(Penang, Thursday): Just before coming
to the forum, there was the news report that the Muslim Scholars Association of
Malaysia (PUM) had issued a strong salvo against the Bar Council telling it not
to interfere in Islamic matters and it called on the government to amend the Legal Profession Act to
prevent the Bar Council from issuing statements concerning Islam.
The PUM declared
that it was against the freedom of expression supported by the Bar Council if it
included any individuals or organisations that are non-Islam speaking as they
like on Islamic matters.
This is the latest
development in the controversy sparked off by the PUM memorandum to the
Conference of Rulers urging action
against six writers for
This is a most
disturbing development with far-reaching consequences for democracy, human
rights and nation-building in a plural Malaysia - and raises the question
whether the opposition to the establishment of an Islamic State in Malaysia will
one day be equated with attempts to denigrate Islam and declared
impermissible in Malaysia although it is in no way anti-Islam.
Such a possibility
would have been regarded as “unthinkable” six months ago and it is an
indication of the tectonic shift in Malaysian nation-building in the past six
months that it is not that “unthinkable” ever since the unilateral
declaration by the Prime Minister, Datuk Seri Dr.

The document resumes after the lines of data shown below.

Relaxed point defects in BaIr2Al2O7 (P63/m)

Each is one defect in a periodic cell, named by the atoms that it adds and removes. Nearby atoms may have rearranged, and its site needn't be the most stable one. Unless it was free, the lattice is the bulk crystal's, which may come from another functional.

O in place of one Ba atom (Al16Ba7Ir16O57, charge -4), loosely relaxed in r2SCAN:
96
Lattice="10.4184 0 0 5.2092 9.0226 0 0 0 13.3214" pbc="T T T"
Ir 2.645 1.477 0.01
Ir 7.857 1.484 0.021
Ir 5.243 5.983 0.062
O 9.427 4.446 0.866
O 4.422 1.447 1.086
O 9.614 1.472 1.054
O 1.735 2.997 1.057
O 6.998 2.98 1.116
O 4.268 4.456 1.09
O 7.017 6.035 1.118
O 12.17 6.013 1.103
O 4.364 7.539 1.117
O 9.586 7.543 1.067
O 6.972 8.985 1.116
O 12.21 8.97 1.146
Al 0.039 0.028 1.61
Al 12.946 4.478 1.6
Al 10.483 8.984 1.578
Al 7.886 4.552 1.935
Ba 4.937 2.891 3.328
O 6.718 4.418 3.327
O 2.678 4.596 3.328
O 8.905 5.203 3.329
Ba 13.113 7.444 3.329
Ba 7.877 7.506 3.329
O 5.196 8.859 3.328
O 10.458 8.964 3.327
Al 7.884 4.553 4.72
Al 0.038 0.028 5.046
Al 12.944 4.477 5.057
Al 10.482 8.984 5.076
O 6.996 2.978 5.538
O 7.015 6.034 5.538
O 4.363 7.538 5.538
O 6.971 8.984 5.539
O 12.21 8.97 5.507
O 4.422 1.446 5.569
O 9.613 1.472 5.601
O 1.733 2.997 5.6
O 4.267 4.456 5.566
O 12.168 6.013 5.554
O 9.585 7.543 5.589
O 9.421 4.446 5.795
Ir 2.644 1.477 6.645
Ir 7.855 1.483 6.634
Ir 5.242 5.982 6.593
Ir 5.257 2.997 6.669
Ir 10.424 2.975 6.728
Ir 10.415 5.984 6.669
Ir 7.845 7.499 6.703
Ir 13.065 7.498 6.696
O 3.52 0.002 7.845
O 0.951 1.429 7.826
O 6.119 1.482 7.807
O 3.494 2.967 7.826
O 6.116 4.518 7.79
O 3.522 5.975 7.813
O 6.084 7.459 7.794
O 11.32 7.52 7.815
O 13.943 8.995 7.838
O 8.684 2.925 7.885
O 11.312 4.514 7.859
O 8.724 6.024 7.882
Al 2.639 4.482 8.231
Al 7.861 4.481 8.192
Al 5.257 8.976 8.233
Al 10.46 9.016 8.237
Ba 2.639 1.48 9.988
Ba 7.841 1.469 9.987
O 2.675 4.482 9.988
O 7.815 4.487 9.989
Ba 5.275 5.957 9.988
Ba 10.457 6.012 9.988
O 5.288 8.957 9.988
O 10.476 9.019 9.988
Al 2.64 4.482 11.745
Al 5.257 8.977 11.743
Al 10.461 9.016 11.738
Al 7.861 4.481 11.785
O 3.521 0.002 12.132
O 0.951 1.43 12.15
O 8.686 2.927 12.093
O 11.314 4.515 12.12
O 8.725 6.022 12.096
O 13.943 8.995 12.137
O 6.121 1.483 12.169
O 3.496 2.967 12.151
O 6.117 4.518 12.188
O 3.523 5.975 12.165
O 6.085 7.46 12.182
O 11.321 7.52 12.161
Ir 10.426 2.975 13.25
Ir 5.259 2.997 13.308
Ir 10.416 5.984 13.309
Ir 7.846 7.498 13.273
Ir 13.066 7.498 13.28

O in place of one Ba atom (Al16Ba7Ir16O57, charge -3, atomic moments summing to 1 μB), loosely relaxed in r2SCAN:
96
Lattice="10.4184 0 0 5.2092 9.0226 0 0 0 13.3214" pbc="T T T"
Ir 2.635 1.485 0.013
Ir 7.858 1.485 0.021
Ir 10.424 5.984 0.004
Ir 5.243 5.988 0.058
O 9.483 4.441 0.91
O 4.413 1.445 1.079
O 9.605 1.484 1.077
O 1.732 2.994 1.087
O 7.008 2.994 1.104
O 4.28 4.452 1.081
O 7.024 6.025 1.109
O 12.171 6.01 1.113
O 4.354 7.543 1.103
O 9.58 7.538 1.071
O 6.964 8.986 1.109
O 12.203 8.975 1.136
Al 0.033 0.027 1.612
Al 12.96 4.48 1.605
Al 10.477 8.983 1.577
Al 7.884 4.555 1.948
Ba 4.943 2.895 3.328
O 6.713 4.411 3.328
O 2.699 4.602 3.328
O 8.916 5.201 3.328
Ba 7.868 7.501 3.328
Ba 13.109 7.453 3.328
O 5.198 8.847 3.328
O 10.455 8.97 3.327
Al 7.883 4.555 4.708
Al 0.033 0.027 5.044
Al 12.959 4.48 5.051
Al 10.476 8.983 5.076
O 7.024 6.025 5.547
O 12.171 6.01 5.543
O 6.964 8.985 5.547
O 12.202 8.975 5.518
O 4.413 1.445 5.575
O 9.604 1.483 5.58
O 1.731 2.994 5.569
O 7.008 2.993 5.552
O 4.279 4.452 5.575
O 4.354 7.543 5.553
O 9.58 7.538 5.584
O 9.481 4.441 5.747
Ir 2.635 1.485 6.642
Ir 7.857 1.485 6.635
Ir 5.243 5.988 6.597
Ir 5.26 2.988 6.672
Ir 10.435 2.972 6.699
Ir 10.423 5.984 6.652
Ir 7.846 7.499 6.705
Ir 13.053 7.493 6.698
O 3.51 0.015 7.837
O 0.93 1.436 7.817
O 6.128 1.478 7.81
O 3.495 2.968 7.822
O 6.118 4.515 7.78
O 11.319 4.506 7.829
O 3.524 5.976 7.809
O 6.087 7.46 7.8
O 11.3 7.513 7.813
O 13.936 8.992 7.83
O 8.706 2.938 7.866
O 8.734 6.009 7.861
Al 2.643 4.482 8.23
Al 7.858 4.48 8.199
Al 5.249 8.972 8.233
Al 10.451 9.018 8.237
Ba 2.631 1.482 9.988
Ba 7.847 1.467 9.988
O 2.656 4.486 9.988
O 7.813 4.486 9.989
Ba 5.271 5.958 9.988
Ba 10.459 6.004 9.988
O 5.276 8.966 9.988
O 10.464 9.017 9.987
Al 2.643 4.482 11.745
Al 5.249 8.972 11.742
Al 10.451 9.019 11.737
Al 7.858 4.48 11.778
O 3.51 0.015 12.14
O 8.706 2.939 12.111
O 11.321 4.506 12.148
O 8.735 6.009 12.116
O 13.936 8.993 12.147
O 0.929 1.436 12.16
O 6.128 1.478 12.167
O 3.495 2.968 12.154
O 6.118 4.515 12.198
O 3.524 5.976 12.168
O 6.086 7.461 12.177
O 11.3 7.513 12.164
Ir 5.26 2.989 13.304
Ir 10.436 2.972 13.278
Ir 7.846 7.499 13.271
Ir 13.054 7.493 13.279

O in place of one Al atom (Al15Ba8Ir16O57, charge -1, atomic moments summing to 1.9 μB), loosely relaxed in r2SCAN:
96
Lattice="10.4184 0 0 5.2092 9.0226 0 0 0 13.3214" pbc="T T T"
Ir 2.621 1.51 0.03
Ir 5.183 5.945 0.018
O 6.828 3.087 1.03
O 12.083 9.017 1.032
O 4.385 1.555 1.082
O 9.196 1.956 1.12
O 12.118 3.055 1.067
O 4.289 4.451 1.099
O 9.524 4.556 1.074
O 6.967 6.001 1.087
O 12.118 6.018 1.117
O 4.188 7.204 1.057
O 9.543 7.546 1.122
O 7.255 9.013 1.077
Al 5.188 0.017 1.582
Al 7.813 4.493 1.573
Al 12.982 4.532 1.597
O 9.743 0.799 1.817
Ba 13.449 8.016 3.215
O 5.21 0.123 3.313
Ba 10.644 2.584 3.327
Ba 5.204 3.015 3.348
O 2.662 4.378 3.321
O 7.713 4.463 3.307
Ba 7.605 7.545 3.312
O 5.476 8.771 3.64
Al 7.872 4.455 5.045
Al 2.626 4.55 5.055
Al 10.415 8.988 5.051
Al 5.313 8.932 5.312
O 6.969 2.971 5.532
O 9.609 4.398 5.46
O 4.362 4.496 5.544
O 12.219 6.069 5.471
O 9.509 7.508 5.481
O 12.133 8.973 5.545
O 9.614 1.43 5.63
O 4.369 1.475 5.571
O 1.793 3.05 5.598
O 7.036 5.952 5.578
O 4.327 7.489 5.669
O 7.042 9.002 5.717
Ir 10.443 5.981 6.541
Ir 2.646 1.52 6.721
Ir 7.832 1.454 6.656
Ir 5.24 2.988 6.695
Ir 10.461 2.974 6.706
Ir 5.257 5.988 6.671
Ir 7.857 7.468 6.741
Ir 13.018 7.503 6.717
O 11.328 4.545 7.744
O 8.762 5.894 7.745
O 11.204 7.493 7.744
O 6.099 1.471 7.806
O 8.701 2.932 7.805
O 6.122 4.481 7.81
O 3.527 6.006 7.802
O 8.671 9.021 7.843
O 0.901 1.478 7.89
O 3.523 3.036 7.861
O 6.089 7.5 7.867
O 13.922 9.013 7.87
Al 7.853 4.449 8.203
Al 2.625 4.527 8.213
Al 10.409 9.008 8.208
Al 5.23 9.003 8.34
O 7.861 4.494 9.942
Ba 10.413 6.019 9.922
Ba 2.6 1.503 10
Ba 7.817 1.474 9.985
O 12.977 4.587 9.956
Ba 5.216 5.995 9.972
O 10.398 8.979 9.95
O 5.221 8.988 10.092
Al 7.821 4.515 11.676
Al 12.974 4.546 11.692
Al 10.391 9.019 11.686
Al 5.197 8.998 11.868
O 5.991 1.524 12.053
O 3.372 3.038 12.097
O 8.629 3.016 12.144
O 6.096 4.519 12.071
O 11.265 4.575 12.137
O 8.684 5.996 12.108
O 11.254 7.547 12.126
O 3.48 0.025 12.186
O 8.657 0.009 12.234
O 3.474 5.981 12.186
O 0.879 1.474 12.252
O 6.057 7.466 12.25
Ir 5.14 3.037 13.188
Ir 7.698 1.562 13.266
Ir 10.362 3.056 13.264
Ir 10.398 6.055 13.305
Ir 7.846 7.522 13.299
Ir 13 7.479 13.295

O in place of one Al atom (Al15Ba8Ir16O57, charge -3), loosely relaxed in r2SCAN:
96
Lattice="10.4184 0 0 5.2092 9.0226 0 0 0 13.3214" pbc="T T T"
Ir 2.641 1.568 0.036
Ir 5.192 5.956 0.039
Ir 12.976 7.486 0.008
Ir 7.844 7.555 0.03
O 6.811 0.028 1.012
O 12.152 3.169 0.998
O 4.403 1.596 1.088
O 9.258 1.886 1.086
O 6.854 3.096 1.058
O 4.331 4.422 1.095
O 9.51 4.557 1.099
O 6.967 6.012 1.108
O 12.074 6.046 1.145
O 9.56 7.501 1.148
O 4.095 7.033 1.244
O 2.232 0.071 1.274
O 9.937 0.598 1.331
Al 5.107 0.023 1.575
Al 7.808 4.517 1.578
Al 13.041 4.628 1.588
Ba 10.856 2.335 3.129
Ba 13.434 8.134 3.121
O 5.213 0.14 3.318
Ba 5.2 3.029 3.297
O 2.68 4.35 3.316
O 7.677 4.484 3.317
Ba 7.546 7.526 3.271
O 5.427 8.842 3.664
Al 7.876 4.452 5.041
Al 13.033 4.548 5.04
Al 10.399 8.997 5.046
Al 5.277 8.949 5.342
O 6.959 2.977 5.538
O 9.613 4.412 5.453
O 12.211 6.067 5.475
O 9.493 7.517 5.486
O 4.357 1.486 5.577
O 9.586 1.46 5.609
O 1.78 3.043 5.576
O 4.347 4.503 5.564
O 7.033 5.939 5.606
O 12.114 8.977 5.556
O 14.739 7.486 5.673
O 7.014 9.006 5.726
Ir 10.435 5.988 6.543
Ir 2.629 1.526 6.723
Ir 7.818 1.462 6.658
Ir 5.23 2.995 6.707
Ir 10.453 2.985 6.688
Ir 5.249 5.992 6.695
Ir 7.844 7.474 6.749
Ir 13.009 7.508 6.717
O 11.335 4.55 7.735
O 11.197 7.502 7.749
O 3.449 0.009 7.843
O 6.089 1.473 7.818
O 8.689 2.954 7.781
O 6.104 4.488 7.842
O 8.756 5.91 7.75
O 3.521 6.024 7.815
O 0.882 1.48 7.89
O 3.509 3.037 7.865
O 6.082 7.508 7.896
O 13.925 9.018 7.867
Al 2.628 4.538 8.228
Al 7.843 4.464 8.21
Al 10.396 9.012 8.222
Al 5.223 9.012 8.385
O 7.905 4.485 9.938
Ba 7.838 1.494 10.009
O 12.982 4.626 9.959
Ba 10.409 6.024 9.959
O 10.36 8.969 9.956
Ba 2.581 1.471 10.068
Ba 5.188 6.069 10.082
O 15.623 9.018 10.133
Al 7.824 4.54 11.678
Al 12.982 4.538 11.705
Al 10.406 9.013 11.703
Al 10.376 0.035 11.988
O 6.029 1.515 12.005
O 3.427 3.043 12.031
O 6.108 4.541 12.033
O 8.629 3.032 12.139
O 11.259 4.564 12.083
O 8.66 6.03 12.088
O 11.256 7.527 12.096
O 3.518 0.047 12.242
O 8.601 0.03 12.183
O 11.296 1.546 12.208
O 3.447 5.967 12.239
O 6.031 7.545 12.294
Ir 5.181 3.038 13.155
Ir 7.697 1.573 13.258
Ir 10.363 3.092 13.251
Ir 10.387 6.045 13.292

O in place of one Al atom (Al15Ba8Ir16O57, charge -5), loosely relaxed in r2SCAN:
96
Lattice="10.4184 0 0 5.2092 9.0226 0 0 0 13.3214" pbc="T T T"
Ir 12.904 7.457 0.041
Ir 2.679 1.622 0.058
Ir 7.673 1.62 0.093
Ir 10.337 3.193 0.076
Ir 5.167 5.927 0.104
Ir 7.855 7.559 0.07
O 12.254 3.333 0.899
O 6.667 0.013 0.95
O 4.474 1.688 0.997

Mahathir Mohamad on September
29, 2001 that Malaysia is and always had been an Islamic state
After Mahathir’s
decaration, PAS MPs told DAP MPs in
Parliament that the DAP was the only political party objecting to the
establishment of an Islamic State, as even all the other Barisan Nasional
component parties such as MCA, Gerakan and MIC, also endorsed Mahathir’s
declaration of Malaysia as an Islamic State.
Mahathir’s
declaration that Malaysia is an Islamic state is a fundamental breach of the
44-year Social Contract reached by our forefathers from the three communities in
the 1957 Merdeka Constitution and reaffirmed by the peoples of Sabah and Sarawak
in 1962 on the formation of Malaysia founding the nation as a democratic,
secular, multi-religious, tolerant and progressive state with Islam as the
official religion and not as an Islamic state.
For 44 years, the
mainstream nation-building agenda was to develop and sustain the democratic,
secular and multi-religious nature of the Malaysian Constitution and voices
calling for an Islamic state were at the periphery; but overnight, with
Mahathir’s declaration, the controversy over what type of an Islamic state
Malaysia should become has hijacked
the mainstream nation-building agenda.
In the past six
months, the DAP had been a lone
voice as if in the wilderness
seeking to draw the attention of Malaysians to the tectonic shift in the
nation-building process but we have found it very heavy-going as there had been
little awareness, and therefore concern and alarm, at the far-reaching
political, legal, socio-economic and citizenship implications for all Malaysians
when the 44-year democratic, secular and multi-religious nature of the
Constitution is jettisoned in favour of an Islamic state - whether ala-UMNO or
ala-PAS.
Malaysians who want
to defend the 44-year Social Contract for a democratic, secular, multi-religious, tolerant and
progressive Malaysia must be aware that they are in a race against time, for if
in the next general elections expected in 12 to 18 months, the Barisan Nasional
is given strong support, it would be regarded as a mandate to jettison the
44-year Social Contract and embark Malaysia on the road of an Islamic State.
All Malaysians and the
civil society should speak up to
preserve the 44-year democratic,
secular and multi-religious
constitution and not to allow it to be transformed into an Islamic State, as the
time for Malaysians to stand up to be counted in defence of the Malaysian
Social Contract is now and not after the next general elections - when it will
be too late.
(28/2/2002)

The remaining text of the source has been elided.